Hiroshi Tsukahara was appointed as an Executive Officer in 2003 and has served as the Senior Vice President of the DI (Device Interface) Business Group and the General Manager of the DI Business Division since 2001. Mr. Tsukahara also served as the Manager of the DI Technology R&D Department from 2001 to 2003. Mr. Tsukahara served as a Director of Advantest from 2001 to 2003. Mr. Tsukahara joined Advantest in 1974.

 

Masao Shimizu was appointed as an Executive Officer in 2003. He has served as the General Manager of the 1st SoC Tester Business Division since 2002 and has overseen SoC tester Products as the Vice President of the ATE Business Group since 2004. Mr. Shimizu also served as the General Manager of the SoC Tester Business Division of the ATE Business Group from 2000 to 2001, the Manager of the 1st R&D Department of the 1st SoC Tester Business Division from 2002 to 2004 and oversaw System Engineering of the ATE Business Group from 2002 to 2004. Mr. Shimizu served as a Director of Advantest from 2001 to 2003. Mr. Shimizu joined Advantest in 1973.

-*-*-

* **Your instructions**
Using the text on Advantest executive officers, answer these short questions.
1. In what year did Hiroshi Tsukahara join Advantest?
2. Which department did Mr. Tsukahara manage from 2001 to 2003?
3. Since what year has Masao Shimizu been the General Manager of the 1st SoC Tester Business Division?

* **Data under study**
-*-*-

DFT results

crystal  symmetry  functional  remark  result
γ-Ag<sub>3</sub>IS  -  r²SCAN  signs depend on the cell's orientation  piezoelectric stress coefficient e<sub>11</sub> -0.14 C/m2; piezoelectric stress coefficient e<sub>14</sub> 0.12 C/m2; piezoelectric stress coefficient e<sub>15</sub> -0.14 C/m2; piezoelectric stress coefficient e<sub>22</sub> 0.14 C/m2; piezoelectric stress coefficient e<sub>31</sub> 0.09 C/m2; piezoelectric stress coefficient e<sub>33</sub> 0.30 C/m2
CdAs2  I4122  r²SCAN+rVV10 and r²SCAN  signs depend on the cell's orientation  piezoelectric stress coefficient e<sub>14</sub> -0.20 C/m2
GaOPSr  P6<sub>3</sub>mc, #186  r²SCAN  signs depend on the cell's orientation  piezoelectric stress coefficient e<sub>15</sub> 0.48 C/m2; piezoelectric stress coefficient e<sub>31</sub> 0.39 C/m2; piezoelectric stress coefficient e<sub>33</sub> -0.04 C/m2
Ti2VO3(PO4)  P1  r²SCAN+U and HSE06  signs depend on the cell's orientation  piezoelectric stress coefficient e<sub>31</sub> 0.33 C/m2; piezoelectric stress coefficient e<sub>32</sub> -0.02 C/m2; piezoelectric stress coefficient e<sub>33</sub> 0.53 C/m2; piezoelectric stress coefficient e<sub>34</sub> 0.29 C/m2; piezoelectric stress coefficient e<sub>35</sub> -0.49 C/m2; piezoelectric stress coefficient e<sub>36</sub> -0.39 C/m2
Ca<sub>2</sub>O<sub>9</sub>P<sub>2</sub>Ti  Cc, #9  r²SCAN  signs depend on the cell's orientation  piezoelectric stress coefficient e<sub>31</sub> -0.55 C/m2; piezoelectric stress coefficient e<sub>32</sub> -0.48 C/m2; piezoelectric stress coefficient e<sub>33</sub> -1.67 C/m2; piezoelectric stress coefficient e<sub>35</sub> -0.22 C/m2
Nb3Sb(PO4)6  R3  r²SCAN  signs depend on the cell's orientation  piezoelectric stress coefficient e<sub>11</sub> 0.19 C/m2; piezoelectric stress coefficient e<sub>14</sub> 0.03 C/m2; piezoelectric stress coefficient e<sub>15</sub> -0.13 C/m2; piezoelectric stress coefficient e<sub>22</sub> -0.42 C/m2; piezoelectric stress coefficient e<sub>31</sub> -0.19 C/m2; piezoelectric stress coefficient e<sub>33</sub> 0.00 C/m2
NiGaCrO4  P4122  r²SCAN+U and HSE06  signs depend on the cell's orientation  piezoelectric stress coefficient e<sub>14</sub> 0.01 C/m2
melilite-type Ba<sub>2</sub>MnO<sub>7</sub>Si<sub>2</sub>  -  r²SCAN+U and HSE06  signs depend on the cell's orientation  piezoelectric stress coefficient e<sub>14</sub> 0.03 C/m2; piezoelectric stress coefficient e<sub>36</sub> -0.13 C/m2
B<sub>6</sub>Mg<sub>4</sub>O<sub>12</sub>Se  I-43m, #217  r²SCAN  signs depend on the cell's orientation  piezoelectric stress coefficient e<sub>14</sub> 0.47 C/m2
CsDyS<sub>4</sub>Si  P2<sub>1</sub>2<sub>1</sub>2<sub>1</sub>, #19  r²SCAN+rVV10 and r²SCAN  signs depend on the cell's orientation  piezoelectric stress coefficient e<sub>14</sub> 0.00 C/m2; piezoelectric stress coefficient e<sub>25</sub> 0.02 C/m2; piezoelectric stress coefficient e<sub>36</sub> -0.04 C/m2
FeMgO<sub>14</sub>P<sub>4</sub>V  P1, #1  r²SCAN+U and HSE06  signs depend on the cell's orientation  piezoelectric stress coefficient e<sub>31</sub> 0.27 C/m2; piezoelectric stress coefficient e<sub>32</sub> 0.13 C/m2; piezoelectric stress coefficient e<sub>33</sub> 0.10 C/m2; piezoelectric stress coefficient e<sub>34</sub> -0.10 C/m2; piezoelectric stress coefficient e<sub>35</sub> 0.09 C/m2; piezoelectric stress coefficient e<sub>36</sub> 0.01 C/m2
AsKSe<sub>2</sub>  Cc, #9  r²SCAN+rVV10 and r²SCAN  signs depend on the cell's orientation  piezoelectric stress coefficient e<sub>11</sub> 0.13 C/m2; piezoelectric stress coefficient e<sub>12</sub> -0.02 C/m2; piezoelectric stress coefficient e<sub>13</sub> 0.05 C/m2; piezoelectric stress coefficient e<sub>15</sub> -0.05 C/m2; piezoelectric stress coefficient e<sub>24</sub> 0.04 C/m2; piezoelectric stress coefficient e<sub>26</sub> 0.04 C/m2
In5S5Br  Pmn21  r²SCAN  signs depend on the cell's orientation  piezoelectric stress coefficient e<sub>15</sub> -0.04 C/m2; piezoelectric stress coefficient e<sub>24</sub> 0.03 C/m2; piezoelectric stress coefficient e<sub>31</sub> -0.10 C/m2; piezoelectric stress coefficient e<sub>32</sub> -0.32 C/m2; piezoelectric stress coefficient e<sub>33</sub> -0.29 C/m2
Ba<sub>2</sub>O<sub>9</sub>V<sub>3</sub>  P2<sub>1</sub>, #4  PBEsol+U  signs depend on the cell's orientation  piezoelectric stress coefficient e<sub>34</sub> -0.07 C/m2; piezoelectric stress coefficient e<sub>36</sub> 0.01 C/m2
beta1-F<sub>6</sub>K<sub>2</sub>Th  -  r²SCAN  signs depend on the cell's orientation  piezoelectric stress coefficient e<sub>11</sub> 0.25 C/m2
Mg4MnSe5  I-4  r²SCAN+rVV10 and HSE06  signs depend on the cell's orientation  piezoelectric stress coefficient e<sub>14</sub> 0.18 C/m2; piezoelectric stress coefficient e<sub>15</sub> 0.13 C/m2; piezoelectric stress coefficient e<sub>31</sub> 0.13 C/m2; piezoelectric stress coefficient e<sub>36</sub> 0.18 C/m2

-*-*-

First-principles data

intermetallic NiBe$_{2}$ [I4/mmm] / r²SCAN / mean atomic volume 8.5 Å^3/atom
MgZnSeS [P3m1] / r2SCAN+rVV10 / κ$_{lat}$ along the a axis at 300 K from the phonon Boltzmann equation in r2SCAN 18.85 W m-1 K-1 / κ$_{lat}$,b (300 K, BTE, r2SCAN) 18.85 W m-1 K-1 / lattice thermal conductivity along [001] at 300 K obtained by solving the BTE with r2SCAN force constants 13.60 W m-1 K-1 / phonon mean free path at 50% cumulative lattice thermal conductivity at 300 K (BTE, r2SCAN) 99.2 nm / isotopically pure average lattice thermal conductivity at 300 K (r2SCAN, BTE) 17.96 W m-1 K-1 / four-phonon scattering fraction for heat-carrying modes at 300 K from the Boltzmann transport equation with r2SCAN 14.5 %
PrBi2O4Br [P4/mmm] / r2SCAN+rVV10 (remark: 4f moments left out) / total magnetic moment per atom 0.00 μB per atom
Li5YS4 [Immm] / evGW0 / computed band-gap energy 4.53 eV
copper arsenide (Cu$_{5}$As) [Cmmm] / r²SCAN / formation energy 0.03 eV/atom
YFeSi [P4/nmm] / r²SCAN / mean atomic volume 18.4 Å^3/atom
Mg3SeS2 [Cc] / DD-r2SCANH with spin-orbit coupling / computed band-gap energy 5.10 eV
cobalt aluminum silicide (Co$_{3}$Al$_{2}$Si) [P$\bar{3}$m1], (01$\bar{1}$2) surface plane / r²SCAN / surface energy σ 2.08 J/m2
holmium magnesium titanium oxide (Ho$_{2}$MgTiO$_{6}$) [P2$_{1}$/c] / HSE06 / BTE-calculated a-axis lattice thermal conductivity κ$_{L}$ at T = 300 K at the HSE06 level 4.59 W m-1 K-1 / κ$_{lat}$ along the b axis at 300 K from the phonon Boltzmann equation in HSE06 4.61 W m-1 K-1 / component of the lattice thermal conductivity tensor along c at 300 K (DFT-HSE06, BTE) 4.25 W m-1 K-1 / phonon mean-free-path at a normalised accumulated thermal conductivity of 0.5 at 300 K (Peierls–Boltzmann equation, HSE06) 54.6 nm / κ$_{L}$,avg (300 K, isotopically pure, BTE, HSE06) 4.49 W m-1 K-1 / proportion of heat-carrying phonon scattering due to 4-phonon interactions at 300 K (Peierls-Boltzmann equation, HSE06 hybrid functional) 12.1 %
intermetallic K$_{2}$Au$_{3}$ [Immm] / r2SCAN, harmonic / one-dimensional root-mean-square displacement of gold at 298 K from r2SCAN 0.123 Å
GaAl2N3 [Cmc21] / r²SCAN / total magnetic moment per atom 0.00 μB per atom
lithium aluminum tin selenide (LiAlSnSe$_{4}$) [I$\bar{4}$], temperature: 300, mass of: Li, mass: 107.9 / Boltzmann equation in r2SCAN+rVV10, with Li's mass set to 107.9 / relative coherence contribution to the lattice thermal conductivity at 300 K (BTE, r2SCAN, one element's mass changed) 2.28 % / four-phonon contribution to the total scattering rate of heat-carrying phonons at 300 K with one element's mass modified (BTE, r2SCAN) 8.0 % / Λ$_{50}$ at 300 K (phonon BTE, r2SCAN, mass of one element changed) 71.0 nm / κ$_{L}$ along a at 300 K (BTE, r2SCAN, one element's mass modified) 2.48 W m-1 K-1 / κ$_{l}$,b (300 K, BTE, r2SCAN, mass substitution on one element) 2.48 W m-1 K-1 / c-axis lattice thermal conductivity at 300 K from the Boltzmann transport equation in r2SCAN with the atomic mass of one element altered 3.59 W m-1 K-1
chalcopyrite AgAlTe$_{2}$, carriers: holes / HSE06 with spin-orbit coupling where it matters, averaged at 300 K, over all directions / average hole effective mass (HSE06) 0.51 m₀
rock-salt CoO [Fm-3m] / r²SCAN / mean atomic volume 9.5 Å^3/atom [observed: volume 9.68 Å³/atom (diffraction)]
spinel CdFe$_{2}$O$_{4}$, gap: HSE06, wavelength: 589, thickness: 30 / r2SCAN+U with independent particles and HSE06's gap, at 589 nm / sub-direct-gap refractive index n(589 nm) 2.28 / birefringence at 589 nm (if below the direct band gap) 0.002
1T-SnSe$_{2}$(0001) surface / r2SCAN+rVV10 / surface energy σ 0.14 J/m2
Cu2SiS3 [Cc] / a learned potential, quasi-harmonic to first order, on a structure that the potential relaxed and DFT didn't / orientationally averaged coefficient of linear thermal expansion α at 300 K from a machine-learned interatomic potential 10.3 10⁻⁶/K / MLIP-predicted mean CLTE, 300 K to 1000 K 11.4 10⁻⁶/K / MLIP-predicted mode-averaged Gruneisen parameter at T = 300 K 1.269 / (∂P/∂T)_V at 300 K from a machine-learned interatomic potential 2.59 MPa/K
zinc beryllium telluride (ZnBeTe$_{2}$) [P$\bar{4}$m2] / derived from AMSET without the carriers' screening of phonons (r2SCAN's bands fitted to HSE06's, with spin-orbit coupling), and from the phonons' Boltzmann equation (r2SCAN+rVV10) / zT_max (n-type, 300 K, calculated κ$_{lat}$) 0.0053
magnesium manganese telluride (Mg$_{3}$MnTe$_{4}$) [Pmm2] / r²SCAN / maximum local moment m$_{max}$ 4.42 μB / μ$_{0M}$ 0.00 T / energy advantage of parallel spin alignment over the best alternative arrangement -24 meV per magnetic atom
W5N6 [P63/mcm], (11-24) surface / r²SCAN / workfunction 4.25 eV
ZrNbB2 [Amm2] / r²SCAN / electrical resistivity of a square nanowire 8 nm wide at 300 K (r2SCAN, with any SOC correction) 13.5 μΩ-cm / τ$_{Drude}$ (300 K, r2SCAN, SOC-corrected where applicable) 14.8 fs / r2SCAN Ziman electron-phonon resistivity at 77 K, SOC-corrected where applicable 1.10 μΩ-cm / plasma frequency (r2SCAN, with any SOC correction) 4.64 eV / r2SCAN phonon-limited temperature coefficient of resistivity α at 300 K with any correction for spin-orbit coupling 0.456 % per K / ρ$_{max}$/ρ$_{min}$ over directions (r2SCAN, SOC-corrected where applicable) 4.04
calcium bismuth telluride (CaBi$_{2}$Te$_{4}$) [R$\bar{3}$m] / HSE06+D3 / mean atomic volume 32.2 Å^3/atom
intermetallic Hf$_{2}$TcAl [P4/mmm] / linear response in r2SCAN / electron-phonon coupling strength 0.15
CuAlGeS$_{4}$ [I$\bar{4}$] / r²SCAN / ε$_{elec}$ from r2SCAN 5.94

-*-*-

* **Answer space**
1. 1974
2. The DI Technology R&D Department
3. 2002